Human relationships, whether platonic or romantic, are very difficult.  Just because you aren’t “dating” your friend, doesn’t make it any less difficult and, at times, can make it that much more complicated.  For instance, if a guy hung up on you, bailed on your plans repeatedly, or talked down to you in front of people, you’d probably dump him, right?  It wouldn’t matter that you two had spent a summer at camp in upstate New York when you were twelve.  So, why on earth would you want a “friend” who treated you that way?  Sounds more like a frenemy (not to mention unhealthy relationship) to me.

You must be honest with yourself and decide what type of friendship this is.  Friends come in all different formats, you know.  While you may have shared a love of frat parties in college or dated best friends post college, sometimes we hold onto memories rather than reality.  You must re-evaluate from time to time in order to ensure you are partaking in a healthy and mutually beneficial friendship.

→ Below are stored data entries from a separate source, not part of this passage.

Calculated properties

EAM (force field) predicts that B2 MgAg [#221] (uniaxially strained by +3% along [110]) has a minimum optical phonon frequency ω_min at the Γ point (imaginary modes negative) of 216.0 cm^-1.

r2SCAN gives CrMnSi₂ [#31] (using the TiMnSi₂ cell parameters) a net magnetic moment μ of 1.06 μB per atom.

EAM (force field) gives WMo₂ [#164] (uniaxially strained by -2.4% along [0001]) a minimum optical phonon frequency ω_min at the Γ point (imaginary modes negative) of 154.6 cm^-1.

r2SCAN gives W6AlSiC4 [P-6m2] (-1% uniaxial strain along [1-100]) a DOS within ~0.4 eV of EF of 0.593 states/eV per atom.

PBEsol gives CdZnSi₂O₆ [#146] an a of 4.835 Å, a c of 14.51 Å, a volumetric mass density of 5.596 g cm⁻³, an average nearest-neighbor distance ⟨dNN⟩ of 1.840 Å, a shortest center-to-vertex distance in the Cd coordination polyhedron of 2.154 Å and a maximum first-shell bond length around cadmium of 2.420 Å.

Measurements on CuBr (F-43m) find a band gap of 3.0 eV (approximate). HSE06 gives CuBr-IV [P4/nmm] a calculated minimum direct band gap of 2.441 eV.

As measured, unstrained CrSi2 (C40, P6222) has an electron mass of 20.2 m_e (density-of-states). rSCAN gives C40 CrSi₂ (+2.4% axial strain along [0001] at fixed cross-section) a me* of 0.90 mₑ.

As measured, unstrained NbN (P-6m2) has a volume of 10.44 Å³/atom (diffraction). LDA gives WC-type NbN (+1.5% isotropic strain within the (0001) plane) a cell volume per atom of 10.8 Å^3/atom.

PBEsol predicts that NbVTi2Si4 [Pmmm] has a cell volume per atom of 14.1 Å^3/atom.

PBEsol gives CrN [#187] a minimum optical phonon frequency ω_min at the Γ point (imaginary modes negative) of 597.2 cm^-1.

SevenNet-l3i5 (machine-learned potential) gives ZnGeAs₂ [#115] a relative energy vs. the I4̄2d polymorph of 10.11 meV atom⁻¹.

PET-OMat-S (machine-learned potential) predicts that MgCuP [P-62m] has a B0 of 95 GPa.

PBE predicts that PtCoAl2 [P4/mmm] has a DOS within ~0.2 eV of EF of 0.332 states/eV per atom, an average electron speed at the Fermi level of 6.674 10⁵ m/s, a spin polarization near the Fermi level of 22.70 % and a largest local spin magnetic moment μ_spin of 0.781 Bohr magnetons.

PBE gives ordered MgSe₀.₂₅Te₀.₇₅ [#156] (-0.5% isotropic strain within the (0001) plane) a minimum optical phonon frequency ω_min at the Γ point (imaginary modes negative) of 31.15 cm^-1, an average ε∞ of 5.337 and a static refractive index n(0) averaged over directions of 2.310.

WC gives B₄N₃P [#8] a me* of 0.43 mₑ.

PBE gives TlScTe₂ [#123] an average electron speed at the Fermi level of 3.757 10⁵ m/s, an elastic constant C11 of 46.53 GPa, an elastic constant C12 of 56.70 GPa, an elastic constant C13 of 25.63 GPa, an elastic constant C33 of 84.93 GPa and an elastic constant C44 of -4.62 GPa.

PBE gives WSiC2 [P63mc] (-3% biaxial strain in the (0001) plane, other dimensions held) a minimum optical phonon frequency ω_min at the Γ point (imaginary modes negative) of 56.25 cm^-1.

PBE gives HfSnO₄ [#166] a calculated minimum direct band gap of 2.494 eV.

PBEsol predicts that tetragonal PbTiO3 [P4mm] (-1.5% uniaxial strain along [001]) has a hole effective mass (harmonic mean over directions) of 0.473 mₑ, a strain energy Es of 0.165 meV atom⁻¹ and a longitudinal stress in uniaxial tension (+) or compression (−) of -0.238 GPa.

PBE0@PBE gives Li₁₂Au₄SO₁₁ [#38] (uniaxially strained by -0.75% along [010]) a calculated minimum direct band gap of 3.776 eV.

PBEsol gives MgGaAlSe₄ [#82] (at 4 GPa) (remark: without LO-TO splitting) a maximum zone-center phonon frequency (no LO-TO splitting) of 395 cm^-1.

Experimentally, CaTiO3 (Pnma) has a band gap of 3.6 eV (approximate). HSE06 gives CaTiO₃ [#160] a calculated band gap of 3.88 eV.

PBE predicts that ZnMn₂Se₄ [#227] (+1.2% isotropic strain within the (001) plane) has a DOS within ~0.4 eV of EF of 0.437 states/eV per atom, a spin polarization near the Fermi level of 62.69 %, a largest local spin magnetic moment μ_spin of 3.775 Bohr magnetons, a strain energy Es of 0.838 meV atom⁻¹ and an average of the two in-plane principal stresses (tension taken as positive) of 0.575 GPa.

LDA gives an isolated sheet of TaNbSe₂S₂I₄ (in-plane uniaxial ε = +1.5%, ⊥ shortest lattice translation) a calculated minimum direct band gap of 1.399 eV.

Categorizing your friendships and being honest with yourself certainly doesn’t make cutting ties any easier.  Trust me, there are people who I thought for sure would be by my side at my wedding, but they won’t even be in attendance now.  It’s crazy, but people change and so do relationships.  You have to take the friendship for what it was worth.  Tuck away all the great memories and the lessons you learned and appreciate that person for who she is.

By no means, am I implying that friendships should be temporary or taken any less seriously.  Just make sure you are engaging with people who make you the best “you” possible and who have your best interest at heart.  Don’t be a friendship slut.  A best friend is a very special title and should be reserved for only those  who truly deserve it.